The Indian Student Association invites anyone interested to a benefit concert titled “Indian musical night: The famous poet saints of India.”

The concert is Friday at 6 p.m. in the Chase Fine Arts Center, Room 150 and will feature musician Krishna Kant Shukla.

Shukla began his career in science, earning a doctorate in particle physics from the State University of New York at Buffalo, and began a teaching career in the United States. In 1994 he returned to India to pursue music.

“Dr. Krishna Kant Shukla is a classical singer trained by Ali Akbar Khan, Lakshmi Shankar, and others, and especially devoted to the musical art of Kumar Gandharva, one of the greatest singers of the 20th century,” said Linda Hess of the department of religious studies at Stanford University. “Having lived and taught in the U.S. for a number of years, Dr. Shukla is skilled at translating his songs on the spot and explaining things in effective ways for audiences abroad.”

Prof presents medieval culinary comedy lit

Sarah Gordon, assistant professor of French in Utah State University’s department of languages, philosophy and speech communication, is the guest speaker at the next Friends of Utah State University Libraries lecture. She will present “Culinary Comedy in Medieval Literature.”

Gordon speaks Friday, Feb. 20, at 7 p.m. in the lobby of the Merrill Library. The lecture is free and all are invited.

Gordon said she will talk about her theory of “culinary comedy,” or literary humor involving food, within the cultural context of the Middle Ages. The evening includes fun storytelling of the little-known comic tales.

Not all medieval romance praises knights who save damsels in distress or seek the Holy Grail, Gordon said.

“In 13th century France, we instead find heroes on a quest for a hearty meal and a long nap,” Gordon said.

Swordplay is replaced by food fights in this comic and satirical body of literature, she said.

“Culinary comedy transgresses social and literary expectations using two universals of human experience – food and humor,” Gordon said. “In a time of hunger and poverty, the excesses of courtly feasts are contrasted with famine in a comic way. Respected knights are forced to become kitchen help; wedding guests suffer from indigestion; gluttonous priests are punished and hungry urban housewives hide the best morsels for themselves.”

Gordon said her lecture will explore the critical humor in such narratives within their literary and social context.

Female artist/writer is topic of lecture

The writings of Mary Hallock Foote, a well-educated, well-connected and widely published artist in the American West, are the topic of a presentation by Melody Graulich, professor of English, Friday, Feb. 20, at Utah State University. The presentation is sponsored by the Mountain West Center for Regional Studies.

The illustrated lecture, part of the Mountain West Center’s Faculty Fellowship program that provides research funding to faculty members, begins at 7:30 p.m. in Rooms 201, 202 and 203 of the Eccles Conference Center. Admission is free. Visitors may park in the Parking Terrace on 700 North. For more information, call the Mountain West Center at 797-3630.

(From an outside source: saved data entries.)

Heusler ScPd2Ga, (110) facet, 15.6 Å thick film; DFT (PBEsol); density of states within about 0.2 eV of the Fermi level 0.538 states/eV per atom
Co2Pt2Ni3 in C2/m, No. 12; HSE12s; density of states within about 0.2 eV of the Fermi level 0.302 states/eV per atom; spin polarisation near the Fermi level -33.55 %; largest spin moment on one atom 2.505 μB
NiAu2Zn in P4mm; r²SCAN+rVV10; density of states within about 0.2 eV of the Fermi level 0.373 states/eV per atom; mean Fermi velocity 6.733 10⁵ m/s
MnFe3Co in Imm2, No. 44, (110) facet, 7.9 Å thick film; HSE06 hybrid DFT; density of states within about 0.2 eV of the Fermi level 0.349 states/eV per atom; spin polarisation near the Fermi level -37.41 %; largest spin moment on one atom 3.740 μB
Mg4Ag3Sn in R-3m, No. 166, (11-20) facet, 11.8 Å thick film; r²SCAN+D3(BJ)-ATM+SOC; density of states within about 0.2 eV of the Fermi level 0.341 states/eV per atom
selenium in Pm-3m, No. 221, (111) facet, 16.1 Å thick film; DFT-LDA (remark: doubtful); density of states within about 0.2 eV of the Fermi level 0.548 states/eV per atom
Ba4Ga in I4/m, No. 87; SCAN+rVV10; density of states within about 0.2 eV of the Fermi level 0.860 states/eV per atom
Y3CBi in P63/mmc, No. 194, (10-10) facet, 5.8 Å thick film; DFT (PBEsol); density of states within about 0.2 eV of the Fermi level 0.972 states/eV per atom
HfCoSi in P4/nmm, No. 129, (100) facet, 7.4 Å thick film; DFT (PBEsol); density of states within about 0.2 eV of the Fermi level 0.732 states/eV per atom
ZrRuPdGa in I-4m2, No. 119, (100) facet, 8.4 Å thick film; DFT (PBEsol); density of states within about 0.2 eV of the Fermi level 0.554 states/eV per atom
tantalum ditelluride in R3m, No. 160, 2D sheet, 1 layer thick; r²SCAN+D3(BJ); density of states within about 0.2 eV of the Fermi level 0.885 states/eV per atom
BaMg, (101) slab, thickness ≈ 12 Å, Sr substituted for the outermost Ba; DFT (PBEsol); density of states within about 0.2 eV of the Fermi level 0.909 states/eV per atom
CoCu3 in P-6m2, No. 187, (11-20) facet, 6.2 Å thick film; HSE06 hybrid DFT (remark: doubtful: the cells may be in different spin or electronic states, so their differences needn't come from the stated change); density of states within about 0.2 eV of the Fermi level 0.276 states/eV per atom; spin polarisation near the Fermi level -6.33 %; largest spin moment on one atom 2.188 μB
YHf2Zr3N6 in C2/m, No. 12, (100) facet, 13.7 Å thick film; HSE06 hybrid DFT; density of states within about 0.2 eV of the Fermi level 0.227 states/eV per atom
C14 Laves phase Mg2Eu, (10-10) facet, 16.2 Å thick film; r2SCAN meta-GGA; density of states within about 0.2 eV of the Fermi level 0.929 states/eV per atom; spin polarisation near the Fermi level 23.75 %; largest spin moment on one atom 7.246 μB
LuNiAl2 in Cmcm; v2-sregTM; density of states within about 0.2 eV of the Fermi level 0.405 states/eV per atom
CoNi3Cu2 in P-3m1, No. 164, (0001) facet, 6.1 Å thick film; DFT (PBEsol); density of states within about 0.2 eV of the Fermi level 1.580 states/eV per atom; spin polarisation near the Fermi level -74.60 %; largest spin moment on one atom 1.859 μB
NbMoPt4 in Pmmm, No. 47; DFT (PBEsol); density of states within about 0.2 eV of the Fermi level 0.583 states/eV per atom
CaSc4Ga5 in P4/mmm, No. 123; DFT (PBEsol); density of states within about 0.2 eV of the Fermi level 0.509 states/eV per atom
TiNbSi4 in C2/m, No. 12, (001) facet, 14.3 Å thick film; r²SCAN+D3(BJ); density of states within about 0.2 eV of the Fermi level 0.427 states/eV per atom
ScZr2Ni2 in P4/mbm, No. 127, (100) facet, 3.6 Å thick film; DFT-LDA; density of states within about 0.2 eV of the Fermi level 1.458 states/eV per atom
dinickel silicide in P-62m, No. 189, (10-10) facet, 16.6 Å thick film; HSE03; density of states within about 0.2 eV of the Fermi level 0.320 states/eV per atom
Sn4BiTe5 in I4/m, No. 87, (110) facet, 14.1 Å thick film; DFT-LDA (remark: doubtful); density of states within about 0.2 eV of the Fermi level 0.452 states/eV per atom
Mg5Y in P4/mmm, No. 123, (101) facet, 6.7 Å thick film; TM (remark: doubtful); density of states within about 0.2 eV of the Fermi level 0.947 states/eV per atom
Pt2Cu3 in P42/m, No. 84, (001) facet, 7.6 Å thick film; r2SCAN meta-GGA; density of states within about 0.2 eV of the Fermi level 0.695 states/eV per atom
Sc2Zr2N3, (001) slab, film thickness ~11 Å, plane indexed on the ordered lattice, Sn replacing the outermost Zr atoms; HSE06 hybrid DFT; density of states within about 0.2 eV of the Fermi level 0.292 states/eV per atom
La3IrPd2Sn3 in P-62m, No. 189, (10-10) facet, 6.5 Å thick film; HSE06 hybrid DFT; density of states within about 0.2 eV of the Fermi level 0.358 states/eV per atom
PtPb2 in I4/mcm, No. 140; SOGGA; density of states within about 0.2 eV of the Fermi level 0.517 states/eV per atom
PdNiSb in F-43m, No. 216, (110) facet, 10.4 Å thick film; DFT (PBEsol); density of states within about 0.2 eV of the Fermi level 0.743 states/eV per atom
Ti3AlO in Cmcm, No. 63, (110) facet, 11.6 Å thick film; HSE06 hybrid DFT; density of states within about 0.2 eV of the Fermi level 0.502 states/eV per atom
IrPdGe2 in Pmn21, (100) surface, 5.4 Å film; OFR2; density of states within about 0.2 eV of the Fermi level 0.412 states/eV per atom
Cs2TaI6 in Fm-3m, No. 225, (111) facet, 19.7 Å thick film; DFT (PBEsol); density of states within about 0.2 eV of the Fermi level 0.948 states/eV per atom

Beginning in 1876, Foote traveled the West for 60 years, following her engineer husband from project to project, including a long residency in Boise, Idaho. She supported her family by writing novels, short stories and numerous nonfiction pieces, and illustrating her own and others’ work. In her stories, published in respected magazines, Americans first read of the arid mountain West from a woman’s point of view.

Graulich will discuss Foote’s contributions to the literature of the West as a female writer and illustrator.

“Foote’s fiction is interesting, her illustrations exceptional, providing a sharp counterpoint to the work of her better-known contemporary, Frederick Remington,” Graulich said. “And, her life was fascinating.”

Foote struggled throughout her life to feel at home in the West, which she saw as largely male territory.